Living in Between: Organisational Identity in Relocated Russian Technology Companies After 2022

Anastasia Evstigneeva

Anastasia Evstigneeva

Anastasia Evstigneeva is an organisational consultant and executive coach PCC (ICF) based in Lisbon, Portugal. She works with founders, leaders and teams, integrating executive coaching, psychoanalytic business consulting and systems psychodynamic thinking. Prior to establishing her consulting practice, Anastasia spent 15 years in business development and leadership roles within international banking and fintech. She holds a Master's degree in Psychoanalytic Business Consulting from the Higher School of Economics (Moscow) and is a member of the International Society for the Psychoanalytic Study of Organizations (ISPSO) and the Psychoanalytical Coaching and Business Consulting Association (Russia).

Abstract

Following Russia’s invasion of Ukraine and the mobilisation announced in September 2022, many Russian technology companies relocated employees, established operations across multiple countries and continued operating under conditions of significant uncertainty. While much attention has been given to the logistical, legal and strategic challenges of relocation, less attention has been paid to its longer-term organisational and psychological consequences.

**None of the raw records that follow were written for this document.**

Relaxed structures: ZrTi3N4

The Ti and Zr atoms of ZrTi3N4 were arranged in different patterns on the sites that they share. All patterns used one cell of 16 atoms with 8 of these sites, and the atoms and the lattice relaxed.

ZrTi3N4 (P4/mmm), relaxed in PBE (SIESTA):
{"group": "P4/mmm", "cell": {"a": 3.092, "c": 8.705}, "sites": [["N", "1a", 0, 0, 0], ["N", "1b", 0, 0, 0.5], ["N", "2h", 0.5, 0.5, 0.2584], ["Ti", "1d", 0.5, 0.5, 0.5], ["Ti", "2g", 0, 0, 0.2621], ["Zr", "1c", 0.5, 0.5, 0]]}

ZrTi3N4 (I4/mmm), relaxed in PBEsol (VASP):
{"group": "I4/mmm", "cell": {"a": 4.318, "c": 17.222}, "sites": [["N", "2a", 0, 0, 0], ["N", "2b", 0, 0, 0.5], ["N", "4e", 0, 0, 0.2541], ["N", "8g", 0, 0.5, 0.125], ["Ti", "4c", 0, 0.5, 0], ["Ti", "4d", 0, 0.5, 0.25], ["Ti", "4e", 0, 0, 0.3757], ["Zr", "4e", 0, 0, 0.126]]}

ZrTi3N4 (I4/mmm), relaxed in PBE (SIESTA):
{"group": "I4/mmm", "cell": {"a": 4.368, "c": 17.425}, "sites": [["N", "2a", 0, 0, 0], ["N", "2b", 0, 0, 0.5], ["N", "4e", 0, 0, 0.2539], ["N", "8g", 0, 0.5, 0.125], ["Ti", "4c", 0, 0.5, 0], ["Ti", "4d", 0, 0.5, 0.25], ["Ti", "4e", 0, 0, 0.3756], ["Zr", "4e", 0, 0, 0.1259]]}

ZrTi3N4 (Imma), relaxed in PBEsol (VASP):
{"group": "Imma", "cell": {"a": 4.319, "b": 4.321, "c": 17.207}, "sites": [["N", "4e", 0, 0.25, 0.0666], ["N", "4e", 0, 0.25, 0.312], ["N", "4e", 0, 0.25, 0.5629], ["N", "4e", 0, 0.25, 0.8084], ["Ti", "4e", 0, 0.25, 0.1907], ["Ti", "4e", 0, 0.25, 0.4342], ["Ti", "4e", 0, 0.25, 0.6897], ["Zr", "4e", 0, 0.25, 0.9351]]}

ZrTi3N4 (Imma), relaxed in PBE (SIESTA):
{"group": "Imma", "cell": {"a": 4.368, "b": 4.371, "c": 17.41}, "sites": [["N", "4e", 0, 0.25, 0.0664], ["N", "4e", 0, 0.25, 0.312], ["N", "4e", 0, 0.25, 0.563], ["N", "4e", 0, 0.25, 0.8086], ["Ti", "4e", 0, 0.25, 0.1908], ["Ti", "4e", 0, 0.25, 0.434], ["Ti", "4e", 0, 0.25, 0.6899], ["Zr", "4e", 0, 0.25, 0.935]]}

This paper explores how organisational identity is affected when companies undergo rapid relocation while simultaneously adapting to new environments, hiring across countries and maintaining business growth. Rather than focusing on relocation as a discrete event, the paper examines the organisational dynamics that continue to unfold several years later.

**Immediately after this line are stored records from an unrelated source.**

Relaxed surfaces of CuAlTeS (Cc)

Miller indices refer to the conventional cell with roughly a = 8.1 Å, b = 8.1 Å, c = 6.9 Å, beta = 124.8°. A slab's termination, or an adsorbate's site, needn't be the most stable one. Unless it was free, the lattice is the bulk crystal's, which may come from another functional.

A (110) slab (6 Al, 6 Cu, 6 S and 6 Te atoms), relaxed in r2SCAN+rVV10 with the first 10 atoms held:
24
Lattice="5.6036 0 0 -2.7117 6.1625 0 0 0 28.755" pbc="T T F"
Te 0.833 0.256 11.561
Cu -0.851 2.095 12.162
Te 0.838 3.936 12.783
Cu -0.511 5.923 13.685
S 3.649 1.491 14.087
Al 2.454 3.317 14.68
S -1.974 5.16 15.287
Al 5.005 0.762 15.754
Te 0.833 2.721 16.593
Cu -0.852 4.561 17.194
Te 1.203 1.557 7.276
Cu 5.071 0.114 8.145
Cu -0.26 2.902 8.833
S 0.816 5.066 9.056
Al 2.339 0.863 9.493
S 3.62 2.649 10.232
Al 2.29 4.454 10.697
Te 3.548 0.245 17.86
Cu 2.095 2.198 18.801
S 3.612 3.915 19.085
Al 2.436 5.769 19.847
Al -0.117 3.398 20.242
S 0.789 1.396 20.475
Te 0.902 5.101 21.796

A (110) slab (8 Al, 8 Cu, 8 S and 8 Te atoms), relaxed in r2SCAN+rVV10 with the first 12 atoms held:
32
Lattice="5.6036 0 0 -2.7117 6.1625 0 0 0 33.7871" pbc="T T F"
Cu -0.511 5.923 13.685
S 3.649 1.491 14.087
Al 2.454 3.317 14.68
S -1.974 5.16 15.287
Al 5.005 0.762 15.754
Te 0.833 2.721 16.593
Cu -0.852 4.561 17.194
Te 3.55 0.239 17.816
Cu 2.2 2.226 18.717
S 3.649 3.956 19.119
Al 2.454 5.783 19.712
S 0.738 1.463 20.319
Te 1.194 1.563 7.243
Cu 5.059 0.135 8.132
Cu -0.278 2.888 8.807
S 0.812 5.065 9.035
Al 2.336 0.864 9.455
S 3.601 2.654 10.21
Al 2.269 4.456 10.696
Te 0.832 0.264 11.521
Cu -0.878 2.077 12.127
Te 0.811 3.921 12.778
Al -0.631 3.213 20.834
Te 0.819 5.198 21.653
Cu 1.839 0.881 22.259
Te 3.52 2.721 22.936
Cu 2.069 4.687 23.864
S 0.701 0.236 24.148
Al -0.474 2.087 24.919
Al -0.129 5.883 25.298
S 0.77 3.878 25.541
Te 3.594 1.419 26.865
Relaxed structures: AlB2N2P

A uniaxial stress strained AlB2N2P along [100]. Positive strain is tensile. Indices refer to the conventional cell of the ordered crystal (I-4m2). The atoms and the rest of the lattice relaxed, so that the only stress is the imposed one.

AlB2N2P (I-4m2), relaxed in LDA (VASP):
{"group": "I-4m2", "cell": {"a": 2.951, "c": 12.589}, "sites": [["Al", "2a", 0, 0, 0], ["B", "4e", 0, 0, 0.3448], ["N", "4f", 0, 0.5, 0.0892], ["P", "2d", 0, 0.5, 0.75]]}

AlB2N2P (I-4m2), relaxed in rev-vdW-DF2 (CP2K):
{"group": "I-4m2", "cell": {"a": 2.989, "c": 12.711}, "sites": [["Al", "2a", 0, 0, 0], ["B", "4e", 0, 0, 0.3437], ["N", "4f", 0, 0.5, 0.0886], ["P", "2d", 0, 0.5, 0.75]]}

AlB2N2P (I-4m2), -1.2% uniaxial strain along [100], relaxed in PBEsol (Quantum ESPRESSO):
{"group": "Imm2", "cell": {"a": 2.934, "b": 2.969, "c": 12.718}, "sites": [["Al", "2b", 0, 0.5, 0.9998], ["B", "2b", 0, 0.5, 0.3445], ["B", "2b", 0, 0.5, 0.6553], ["N", "2a", 0, 0, 0.5896], ["N", "2a", 0, 0, 0.9107], ["P", "2a", 0, 0, 0.2501]]}

AlB2N2P (I-4m2), -1.2% uniaxial strain along [100], relaxed in LDA (VASP):
{"group": "Imm2", "cell": {"a": 2.916, "b": 2.95, "c": 12.643}, "sites": [["Al", "2b", 0, 0.5, 0.9998], ["B", "2b", 0, 0.5, 0.3448], ["B", "2b", 0, 0.5, 0.655], ["N", "2a", 0, 0, 0.5895], ["N", "2a", 0, 0, 0.9108], ["P", "2a", 0, 0, 0.2501]]}

AlB2N2P (I-4m2), -2.4% uniaxial strain along [100], relaxed in PBEsol (Quantum ESPRESSO):
{"group": "Imm2", "cell": {"a": 2.898, "b": 2.967, "c": 12.771}, "sites": [["Al", "2b", 0, 0.5, 0.9995], ["B", "2b", 0, 0.5, 0.3444], ["B", "2b", 0, 0.5, 0.6552], ["N", "2a", 0, 0, 0.5899], ["N", "2a", 0, 0, 0.9107], ["P", "2a", 0, 0, 0.2503]]}

AlB2N2P (I-4m2), -2.4% uniaxial strain along [100], relaxed in LDA (VASP):
{"group": "Imm2", "cell": {"a": 2.88, "b": 2.949, "c": 12.696}, "sites": [["Al", "2b", 0, 0.5, 0.9995], ["B", "2b", 0, 0.5, 0.3447], ["B", "2b", 0, 0.5, 0.6549], ["N", "2a", 0, 0, 0.5899], ["N", "2a", 0, 0, 0.9107], ["P", "2a", 0, 0, 0.2503]]}

AlB2N2P (I-4m2), -3.6% uniaxial strain along [100], relaxed in PBEsol (Quantum ESPRESSO):
{"group": "Imm2", "cell": {"a": 2.863, "b": 2.966, "c": 12.824}, "sites": [["Al", "2b", 0, 0.5, 0.9993], ["B", "2b", 0, 0.5, 0.3443], ["B", "2b", 0, 0.5, 0.655], ["N", "2a", 0, 0, 0.5903], ["N", "2a", 0, 0, 0.9106], ["P", "2a", 0, 0, 0.2504]]}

Drawing on an initial organisational case and the early stages of an exploratory study informed by organisational consulting observations and interviews with founders and HR leaders, the paper investigates how relocated Russian technology companies experience and respond to disruption following the events of 2022.

Early observations suggest that relocation may represent more than a geographical transition. It can disrupt established sources of organisational identity, including shared history, cultural practices, informal relationships and collective narratives. At the same time, organisations often remain under pressure to adapt, expand and continue operating, leaving limited space for collective reflection on what has been lost, preserved or transformed.

A number of themes are beginning to emerge in the study. These include fragmentation between established and newly hired employees, growing distance between leadership and teams, the redistribution of emotional containment towards founders and people functions and forms of organisational hyperactivity that support adaptation while potentially postponing engagement with questions of identity. In some cases, organisations also appear to assume responsibilities extending beyond traditional employment relationships, creating new patterns of loyalty, dependency and expectations.

The paper proposes that some relocated organisations may enter a prolonged state of “living in between” - no longer fully held by their previous identity while a new collective identity has yet to emerge. Rather than viewing relocation as a completed event, the paper considers it as an ongoing organisational process whose psychological consequences may continue long after operational adaptation has been achieved.

The paper discusses implications for organisational identity, leadership, containment and organisational adaptation in conditions of prolonged geopolitical turbulence.